Have You Earned the Right to An Annual Commitment?

Are you putting your long-term advertisers on autopilot? Some clients have learned to fight back.

Salespeople need to earn long-term contracts

Photo by Nito

Not long ago I met with a very smart personal injury lawyer in the Southeast. He uses a lot of television, and has for more than a decade.

He made it clear to us during our first meeting that he was not going to sign an annual agreement. He told us that he never commits to longer than a quarter at a time, and has done it this way for years.

It’s not that he isn’t confident in the medium – he knows that television works.

He simply doesn’t want to be taken for granted.

A long time ago, I signed some long-term deals, and here’s what happened,” he told us. “The sellers thanked me for the business, made sure I gave them the proper commercials, and then forgot me.

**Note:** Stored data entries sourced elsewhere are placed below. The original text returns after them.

Calculated properties

Q: What does LAK give for SrNiO3 in Pm-3m (remark: doubtful)?
A: The spin polarization near EF is -28.67 %.

Q: What does SCAN give for cubic MnAuPt6 in Fm-3m, No. 225 (remark: not the ground state)?
A: The spin polarization near EF is -11.89 % and the maximum local spin moment is 4.122 μB.

Q: What does HSEsol give for trigonal Ni2Pt7 in P-31m, No. 162 (at 5 GPa) (remark: doubtful)?
A: The spin polarization near EF is -4.58 %.

Q: What does DFT-r2SCAN give for orthorhombic VHf3CN3 in Pmmm, No. 47?
A: The spin polarization near EF is 23.23 %.

Task: estimate the DFT (LDA) result for orthorhombic Zr2MoHf3C2N4 in Amm2, No. 38 (remark: doubtful).
Answer: spin polarization near EF 2.31 %

Q: What does DFT-r2SCAN give for tetragonal Hg3CuTi4 in I4/mmm, No. 139?
A: The spin polarization near EF is 14.01 %, the largest normal-mode wavenumber at the simulation cell's Brillouin-zone center is 237.8 cm^-1 and the maximum local spin moment is 0.895 μB.

Q: What does DFT-HSE06 give for cubic GaNiPdZr in F-43m, No. 216 (constrained to the ZrPdNiSn lattice)?
A: The spin polarization near EF is -3.32 % and the maximum local spin moment is 0.298 μB.

Task: estimate the optB88-vdW result for triclinic Mo2O2IBr3 in P1, No. 1.
Answer: spin polarization near EF -3.09 %

Task: estimate the DFT-r2SCAN result for cubic Co3CaB in Pm-3m, No. 221.
Answer: spin polarization near EF -10.97 % and maximum local spin moment 1.565 μB

Task: estimate the rVV10 result for Mn2Ga2S5 in P-3m1 (remark: not the ground state).
Answer: spin polarization near EF 16.25 % and maximum local spin moment 4.187 μB

Task: estimate the r2SCAN+rVV10 result for Au2CrO2 in P-3m1 (+0.5% biaxial strain in the (0001) plane).
Answer: spin polarization near EF 85.44 %, maximum local spin moment 2.413 μB, energy relative to the unstrained structure 0.567 meV atom⁻¹ and mean in-plane normal stress in the tension-positive convention 1.469 GPa

Task: estimate the DFT-PBEsol result for Nd3SiN in Pm-3m.
Answer: spin polarization near EF 96.34 %, shear modulus (VRH average) 44.32 GPa, E_Hill 110.9 GPa, C11 157.0 GPa, C12 33.11 GPa and C44 35.34 GPa

Q: What does HISS give for orthorhombic AgEu4As in Cmmm, No. 65?
A: The spin polarization near EF is 28.59 % and the maximum local spin moment is 7.144 μB.

Task: estimate the DFT-PBEsol result for trigonal Al2Co7 in P-3m1, No. 164.
Answer: spin polarization near EF -74.13 %, shear modulus (VRH average) 70.79 GPa, E_Hill 190.6 GPa, C11 354.8 GPa, C12 156.6 GPa and C13 110.8 GPa

Task: estimate the optB88-vdW result for 2H-vanadium(IV) selenide.
Answer: spin polarization near EF -43.13 % and maximum local spin moment 0.934 μB

Task: estimate the DFT-PBEsol result for cubic NiIrBa2O6 in Fm-3m, No. 225.
Answer: spin polarization near EF 54.45 % and maximum local spin moment 1.677 μB

Task: estimate the r2SCAN+rVV10 result for trigonal Co2CaO6 in P-31m, No. 162 (+0.75% [11-20] uniaxial strain).
Answer: spin polarization near EF -100 % and maximum local spin moment 1.089 μB

Q: What does WC give for L12 Pt3Ni in Pm-3m, No. 221 (remark: doubtful)?
A: The spin polarization near EF is -43.65 %.

Task: estimate the DFT-PBEsol result for Mo2InGaO6 in Pm (remark: doubtful).
Answer: spin polarization near EF 53.17 %

Q: What does DFT-r2SCAN give for monoclinic InOsO4 in P21/c, No. 14?
A: The spin polarization near EF is -1.19 % and the maximum local spin moment is 1.282 μB.

Q: What does DFT-PBEsol give for orthorhombic AlSn2Mn3 in Cmmm, No. 65 (remark: not the ground state; doubtful: two programs disagree under PBEsol)?
A: The spin polarization near EF is -30.67 %.

Task: estimate the DFT-r2SCAN result for cubic titanium(III) nitride (TiN) in Pm-3m, No. 221.
Answer: spin polarization near EF -21.57 %, maximum local spin moment 0.370 μB, polarization-averaged intraband plasma energy 3.244 eV and mean ρ0 × λ over crystal directions 16.13 10⁻¹⁶ Ω m²
Experimentally, TiN (Fm-3m) has a plasma energy of 7 eV.

Q: What does DFT-HSE06 give for NiIr3 in Pm-3m?
A: The spin polarization near EF is -29.98 % and the maximum local spin moment is 1.169 μB.

Task: estimate the DFT-HSE06 result for trigonal Mo2TiCN2 in P3m1, No. 156.
Answer: spin polarization near EF -57.35 %, shear modulus (VRH average) 236.2 GPa, E_Hill 577.8 GPa, C11 663.4 GPa, C12 208.0 GPa and C13 136.5 GPa

Task: estimate the DFT-HSE06 result for tetragonal In2CoSc3 in P4/mmm, No. 123 (-2.4% isotropic strain within the (110) plane).
Answer: spin polarization near EF 4.79 %, maximum local spin moment 1.789 μB and mean in-plane normal stress in the tension-positive convention -4.314 GPa

Q: What does rVV10 give for NbMoSeTe3 in P3m1?
A: The spin polarization near EF is -14.27 % and the maximum local spin moment is 0.349 μB.

Task: estimate the r2SCAN+rVV10 result for rhombohedral FeMgF6 in R-3, No. 148.
Answer: spin polarization near EF 100 % and maximum local spin moment 3.388 μB

Task: estimate the DFT (LDA) result for cubic NiPt7 in Fm-3m, No. 225.
Answer: spin polarization near EF -22.77 % and maximum local spin moment 0.793 μB

Q: What does DFT-r2SCAN give for tetragonal In6TiHfSc4 in I4/mmm, No. 139 (+0.75% isotropic strain within the (001) plane)?
A: The spin polarization near EF is 18.13 % and the maximum local spin moment is 0.942 μB.

Task: estimate the DFT-r2SCAN result for tetragonal Ni6SiGa in P4/mmm, No. 123.
Answer: spin polarization near EF -67.97 % and maximum local spin moment 0.265 μB

Q: What does DFT-r2SCAN give for VPtGa in P-62m?
A: The spin polarization near EF is 73.85 % and the maximum local spin moment is 1.850 μB.

Q: What does r2SCAN+D3(BJ) give for TaMoS3Te in P3m1 (+2% biaxial strain in the (0001) plane, other dimensions held)?
A: The spin polarization near EF is -21.80 %, the maximum local spin moment is 0.354 μB, the energy relative to the unstrained structure is 9.745 meV atom⁻¹ and the mean in-plane normal stress in the tension-positive convention is 3.844 GPa.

Calculated properties

Task: estimate the r2SCAN result for Y5Ag4Al [No. 123].
Answer: modulus of rigidity 32.2 GPa, tensile modulus 83.9 GPa, Poisson's coefficient ν 0.30, ρ 6.31 g cm⁻³, bulk modulus under hydrostatic loading 71.1 GPa and A^U 0.29

Task: estimate the r2SCAN result for CaCeReH6 [F-43m].
Answer: density-of-states mass of conduction electrons 47 mₑ, N_c at 300 K 8.1e+21 cm⁻³, energy offset of the next same-spin conduction band 0.00 eV, separation between E_c↑ and E_c↓ 0.29 eV, hole mass 16 mₑ and valence band DOS mass 23 mₑ

Task: estimate the r2SCAN result for SnSb2O6 [P-31m].
Answer: density-of-states mass of conduction electrons 0.38 mₑ, N_c at 300 K 5.9e+18 cm⁻³, gap to the next-higher conduction band 2.72 eV, hole mass 0.65 mₑ, valence band DOS mass 1.0 mₑ and valence band effective density of states N_v at 300 K 2.6e+19 cm⁻³

Q: What does r2SCAN give for LaAg10Al2 [No. 69]?
A: The real dielectric function ε_1(633 nm) is -15 and the ε_2 at 633 nm is 13.

Task: estimate the r2SCAN result for Y2Co2In [No. 71].
Answer: spontaneous magnetization 0.22 T and Fermi-level spin polarization -47 %

Q: What does r2SCAN give for ZnIrF6 [No. 163]?
A: The Néel transition temperature is 2.5 K, the T_ord (mean field) is 11 K, the Curie–Weiss temperature is -10 K, the magnon bandwidth W is 6.0 meV, the maximum magnon velocity v_max is 3.9 km/s and the velocity of the slowest spin waves is 0.50 km/s.

Task: estimate the r2SCAN result for Ni2Ru [C2/m].
Answer: B_0 245 GPa

Task: estimate the r2SCAN result for MgNiAl [No. 62].
Answer: interband ε_2 at 3 eV 15 and interband ε_2 at 5 eV 4.6

Q: What does r2SCAN give for SrRuCuGe2 [No. 119]?
A: The interband ε_2 at 0.5 eV is 51, the interband ε_2 at 0.75 eV is 27, the interband ε_2 at 1 eV is 22, the interband ε_2 at 1.25 eV is 16, the interband ε_2 at 1.5 eV is 13 and the interband ε_2 at 2 eV is 14.

Task: estimate the r2SCAN result for Ba2Sc2O5 [No. 15].
Answer: B_0 66 GPa

Task: estimate the r2SCAN result for Mg2VRh3 [No. 123].
Answer: formation energy from the elements -0.52 eV per atom

Task: estimate the r2SCAN result for Ca2AuZn6 [P-3m1].
Answer: DOS at the Fermi level 0.48 per eV per atom

Task: estimate the r2SCAN+U result for La2MgCrO6 [No. 2].
Answer: V_zz(La) -9.02 ×10²¹ V/m², asymmetry parameter η of the La EFG tensor 0.52, absolute value of the nuclear quadrupole coupling constant of lanthanum 44.9 MHz, highest La NQR frequency 9.35 MHz, V_zz(Mg) -0.26 ×10²¹ V/m² and asymmetry parameter η of the Mg EFG tensor 0.33

Q: What does r2SCAN give for YTaGe [No. 139]?
A: The second-order elastic constant C11 is 157 GPa, the second-order elastic constant C12 is 125 GPa, the second-order elastic constant C13 is 53.6 GPa, the second-order elastic constant C33 is 192 GPa, the second-order elastic constant C44 is 71.2 GPa and the second-order elastic constant C66 is 118 GPa.

Task: estimate the r2SCAN result for Y5Co2Te [I4/mcm].
Answer: DOS at the Fermi level 0.59 per eV per atom

Q: What does r2SCAN give for Ba2NiCuIn6 [No. 166]?
A: The R at λ = 450 nm is 60 %, the R at λ = 550 nm is 64 %, the R at λ = 633 nm is 70 % and the R at λ = 650 nm is 70 %.

Q: What does r2SCAN give for Rh3In2Sn [No. 164]?
A: The plasma frequency is 5.28 eV, the rms Fermi velocity ⟨v_F²⟩^(1/2) is 5.18 ×10⁵ m/s, the resistivity–mean free path product (ρλ) is 11.1 ×10⁻¹⁶ Ω m², the minimum plasma frequency is 5.27 eV, the max. plasma freq. is 5.28 eV and the figure of merit ρλ along the optimal transport axis is 11.0 ×10⁻¹⁶ Ω m².

Task: estimate the r2SCAN+rVV10 shifted to the HSE06 gap result for Na3SnCl6 [R3].
Answer: calculated E_onset − E_g 0.08 eV, optical absorption edge at 10 μm⁻¹ (direct transitions only) 1.05 eV, 589 nm absorption coefficient due to k-conserving transitions 0.00 per μm and ideal solar conversion efficiency of a 0.5 micron thick PV cell without phonon-assisted absorption 2.4 %

Task: estimate the r2SCAN+U result for spiroffite-type Co2Te3O8.
Answer: ΔE to next VB (same spin) 0.00 eV

Task: estimate the r2SCAN+rVV10 shifted to the HSE06 gap result for Sr2BiGaS5 [Cmc21].
Answer: calculated E_onset − E_g 0.44 eV, optical absorption edge at 10 μm⁻¹ (direct transitions only) 3.61 eV, 589 nm absorption coefficient due to k-conserving transitions 0.00 per μm and ideal solar conversion efficiency of a 0.5 micron thick PV cell without phonon-assisted absorption 6.9 %

Task: estimate the r2SCAN result for Mg2Pd4Cu3 [No. 12].
Answer: modulus of rigidity 44.7 GPa, tensile modulus 121 GPa, Poisson's coefficient ν 0.35, ρ 8.70 g cm⁻³, bulk modulus under hydrostatic loading 135 GPa and A^U 1.8

Task: estimate the r2SCAN result for ZrCuGa5 [No. 123].
Answer: unscreened free-carrier plasma energy ħω_p 6.13 eV, lowest unscreened intraband plasma energy over electric-field directions 5.39 eV, energy of the lowest plasmon mode 14.71 eV, localized surface plasmon resonance quality factor −ε_1/ε_2 at 633 nm 0.32, opaque-surface solar absorptance α_sol 31 % and visible transmittance T_vis at a film thickness of 10 nm 17 %

Q: What does r2SCAN give for Na2In2IrO6 [No. 12]?
A: The ⟨q_Bader⟩(Na) is 0.88 e, the ⟨q_Bader⟩(In) is 1.87 e, the ⟨q_Bader⟩(Ir) is 1.71 e and the ⟨q_Bader⟩(O) is -1.20 e.

Q: What does r2SCAN give for SrCoPH [No. 129]?
A: The absolute value of the nuclear quadrupole coupling constant of hydrogen is 0.0028 MHz and the highest H NQR frequency is 0.0021 MHz.

Q: What does r2SCAN+rVV10 give for Na2CaUSe4 [P2/m]?
A: The average Bader volume per Na atom is 9.6 Å^3, the average Bader volume per Ca atom is 13.7 Å^3, the average Bader volume per U atom is 20.9 Å^3 and the average Bader volume per Se atom is 38.2 Å^3.

Q: What does r2SCAN give for Sc2Pd3Si4 [No. 64]?
A: The scandium 3d density of states at the Fermi energy per eV per scandium atom is 0.74, the palladium 4d density of states at the Fermi energy per eV per palladium atom is 0.26 and the silicon 3p density of states at the Fermi energy per eV per silicon atom is 0.26.

Q: What does r2SCAN give for Y4CuAl3 [No. 123]?
A: The formation energy from the elements is -0.38 eV per atom.

Q: What does r2SCAN+rVV10 give for C12H12CdI2N2 [No. 15]?
A: The density-of-states mass of conduction electrons is 6.4 mₑ, the N_c at 300 K is 4.1e+20 cm⁻³, the gap to the next-higher conduction band is 0.30 eV, the hole mass is 8.4 mₑ, the valence band DOS mass is 11 mₑ and the valence band effective density of states N_v at 300 K is 9.5e+20 cm⁻³.

Task: estimate the r2SCAN+U result for rutile molybdenum(IV) oxide [No. 136].
Answer: average Bader volume per Mo atom 10.7 Å^3 and average Bader volume per O atom 12.0 Å^3

Q: What does r2SCAN give for Hf5CuSn3 [No. 193]?
A: The CIE 1976 lightness is 74, the a* coordinate in CIELAB color space is -2, the color parameter b* is 1 and the C*_ab is 2.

“Well, that’s not exactly true,” he said. “I would hear from them again – 11 months later when it was time to renew the deal. Now I sign for a quarter at a time, and that means that I hear from my salespeople at least every three months.”

I didn’t have a comeback for that – there was a lot of truth in what he was saying. It’s easy, when you have a one-year deal in your pocket, to direct your attention to the next prospect, and focus on those things that are urgent.

What this lawyer has figured out is that there’s a way to direct some urgency his way, by refusing to sign year-long contracts.

Think about the way you treat your annual customers.

Are you in regular touch with them, sending them articles, bringing them new ideas, checking in to make sure they are getting the results they expect from your broadcast and digital tools?

Or have you moved on to other things, with a note on your calendar to call them when the contract is about to expire?

If you’ve got them on autopilot, it’s going to cost you sooner or later.

To earn the right to a long-term customer, you need to treat them as if the contract is up for renewal every month.